**WHAT IS BEING ASKED**
The word "Cmcm" marks the lines to find; copy every such line from the data below.

**EXERCISE DATA**
┄┄┄┄┄┄┄┄┄┄
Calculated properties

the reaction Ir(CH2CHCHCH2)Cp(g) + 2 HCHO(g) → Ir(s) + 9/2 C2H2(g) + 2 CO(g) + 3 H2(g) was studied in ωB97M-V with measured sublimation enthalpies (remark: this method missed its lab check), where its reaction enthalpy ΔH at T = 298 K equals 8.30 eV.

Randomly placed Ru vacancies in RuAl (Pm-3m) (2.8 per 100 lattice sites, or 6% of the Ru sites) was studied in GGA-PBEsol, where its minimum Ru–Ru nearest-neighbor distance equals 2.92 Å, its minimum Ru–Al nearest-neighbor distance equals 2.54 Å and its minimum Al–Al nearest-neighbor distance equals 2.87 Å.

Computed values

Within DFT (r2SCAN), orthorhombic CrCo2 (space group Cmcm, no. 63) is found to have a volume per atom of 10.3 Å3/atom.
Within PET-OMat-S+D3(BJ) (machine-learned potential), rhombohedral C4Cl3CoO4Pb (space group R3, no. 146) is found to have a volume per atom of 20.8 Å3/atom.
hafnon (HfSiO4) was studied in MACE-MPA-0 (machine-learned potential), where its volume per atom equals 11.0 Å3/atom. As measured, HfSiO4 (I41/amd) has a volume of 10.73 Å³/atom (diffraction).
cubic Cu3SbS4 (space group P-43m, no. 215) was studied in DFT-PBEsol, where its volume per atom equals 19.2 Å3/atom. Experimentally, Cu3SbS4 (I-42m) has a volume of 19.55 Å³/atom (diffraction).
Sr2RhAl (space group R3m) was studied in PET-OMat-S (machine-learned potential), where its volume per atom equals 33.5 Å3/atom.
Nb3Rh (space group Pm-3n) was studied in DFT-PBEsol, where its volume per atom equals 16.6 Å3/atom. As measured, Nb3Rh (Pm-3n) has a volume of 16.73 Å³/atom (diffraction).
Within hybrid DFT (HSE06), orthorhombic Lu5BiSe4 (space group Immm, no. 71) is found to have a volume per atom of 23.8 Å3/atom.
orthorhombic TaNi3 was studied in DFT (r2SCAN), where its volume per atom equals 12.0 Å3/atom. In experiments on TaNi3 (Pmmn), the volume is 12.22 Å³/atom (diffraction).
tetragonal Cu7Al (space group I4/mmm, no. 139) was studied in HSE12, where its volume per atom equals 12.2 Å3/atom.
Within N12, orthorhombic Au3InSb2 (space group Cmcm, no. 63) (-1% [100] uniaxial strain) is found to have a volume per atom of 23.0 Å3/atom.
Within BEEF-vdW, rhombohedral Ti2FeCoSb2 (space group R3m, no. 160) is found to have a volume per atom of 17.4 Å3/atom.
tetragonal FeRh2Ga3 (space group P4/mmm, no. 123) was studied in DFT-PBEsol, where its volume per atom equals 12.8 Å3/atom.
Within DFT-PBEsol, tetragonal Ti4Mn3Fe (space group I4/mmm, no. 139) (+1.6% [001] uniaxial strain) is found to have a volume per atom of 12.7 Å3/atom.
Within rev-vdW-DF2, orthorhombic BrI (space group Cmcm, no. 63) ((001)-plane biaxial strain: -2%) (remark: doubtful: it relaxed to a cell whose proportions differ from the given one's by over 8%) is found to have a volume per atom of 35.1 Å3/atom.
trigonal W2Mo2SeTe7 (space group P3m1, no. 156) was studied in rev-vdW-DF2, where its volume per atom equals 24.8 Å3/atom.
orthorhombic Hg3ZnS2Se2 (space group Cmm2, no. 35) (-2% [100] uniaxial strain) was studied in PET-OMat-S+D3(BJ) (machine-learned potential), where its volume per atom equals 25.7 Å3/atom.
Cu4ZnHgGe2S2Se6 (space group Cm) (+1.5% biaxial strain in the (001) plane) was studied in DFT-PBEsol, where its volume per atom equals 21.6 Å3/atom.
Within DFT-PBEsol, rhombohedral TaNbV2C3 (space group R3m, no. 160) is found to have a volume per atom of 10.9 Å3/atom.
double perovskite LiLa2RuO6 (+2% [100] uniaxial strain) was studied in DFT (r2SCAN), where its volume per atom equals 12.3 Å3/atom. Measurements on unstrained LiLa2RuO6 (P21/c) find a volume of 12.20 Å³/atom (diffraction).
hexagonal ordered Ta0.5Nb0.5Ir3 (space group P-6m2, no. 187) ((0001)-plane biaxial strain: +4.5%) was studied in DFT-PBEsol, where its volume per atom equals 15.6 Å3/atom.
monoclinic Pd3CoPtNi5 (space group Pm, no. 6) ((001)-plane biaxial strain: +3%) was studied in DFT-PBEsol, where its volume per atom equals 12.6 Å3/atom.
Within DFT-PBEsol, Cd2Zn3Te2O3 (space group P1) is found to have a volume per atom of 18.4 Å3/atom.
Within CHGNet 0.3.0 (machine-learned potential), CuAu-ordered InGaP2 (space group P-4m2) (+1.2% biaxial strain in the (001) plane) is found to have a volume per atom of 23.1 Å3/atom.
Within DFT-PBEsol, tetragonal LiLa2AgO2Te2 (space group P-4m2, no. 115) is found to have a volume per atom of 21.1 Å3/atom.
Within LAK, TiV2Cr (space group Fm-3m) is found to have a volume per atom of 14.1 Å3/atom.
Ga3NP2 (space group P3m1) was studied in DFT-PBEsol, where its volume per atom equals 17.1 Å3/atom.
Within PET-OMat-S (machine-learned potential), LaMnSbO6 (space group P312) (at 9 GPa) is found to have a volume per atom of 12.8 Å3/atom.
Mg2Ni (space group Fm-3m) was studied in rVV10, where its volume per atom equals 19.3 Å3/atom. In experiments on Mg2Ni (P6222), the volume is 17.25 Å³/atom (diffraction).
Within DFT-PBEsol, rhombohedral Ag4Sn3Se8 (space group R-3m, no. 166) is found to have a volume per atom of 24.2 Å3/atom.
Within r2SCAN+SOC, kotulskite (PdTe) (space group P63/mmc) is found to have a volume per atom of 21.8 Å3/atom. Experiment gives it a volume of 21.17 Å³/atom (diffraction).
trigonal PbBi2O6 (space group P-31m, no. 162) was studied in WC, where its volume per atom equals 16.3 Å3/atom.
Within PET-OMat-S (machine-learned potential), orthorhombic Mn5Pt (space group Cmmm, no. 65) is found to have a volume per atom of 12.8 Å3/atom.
┄┄┄┄┄┄┄┄┄┄
**OUTPUT**
Within DFT (r2SCAN), orthorhombic CrCo2 (space group Cmcm, no. 63) is found to have a volume per atom of 10.3 Å3/atom.
Within N12, orthorhombic Au3InSb2 (space group Cmcm, no. 63) (-1% [100] uniaxial strain) is found to have a volume per atom of 23.0 Å3/atom.
Within rev-vdW-DF2, orthorhombic BrI (space group Cmcm, no. 63) ((001)-plane biaxial strain: -2%) (remark: doubtful: it relaxed to a cell whose proportions differ from the given one's by over 8%) is found to have a volume per atom of 35.1 Å3/atom.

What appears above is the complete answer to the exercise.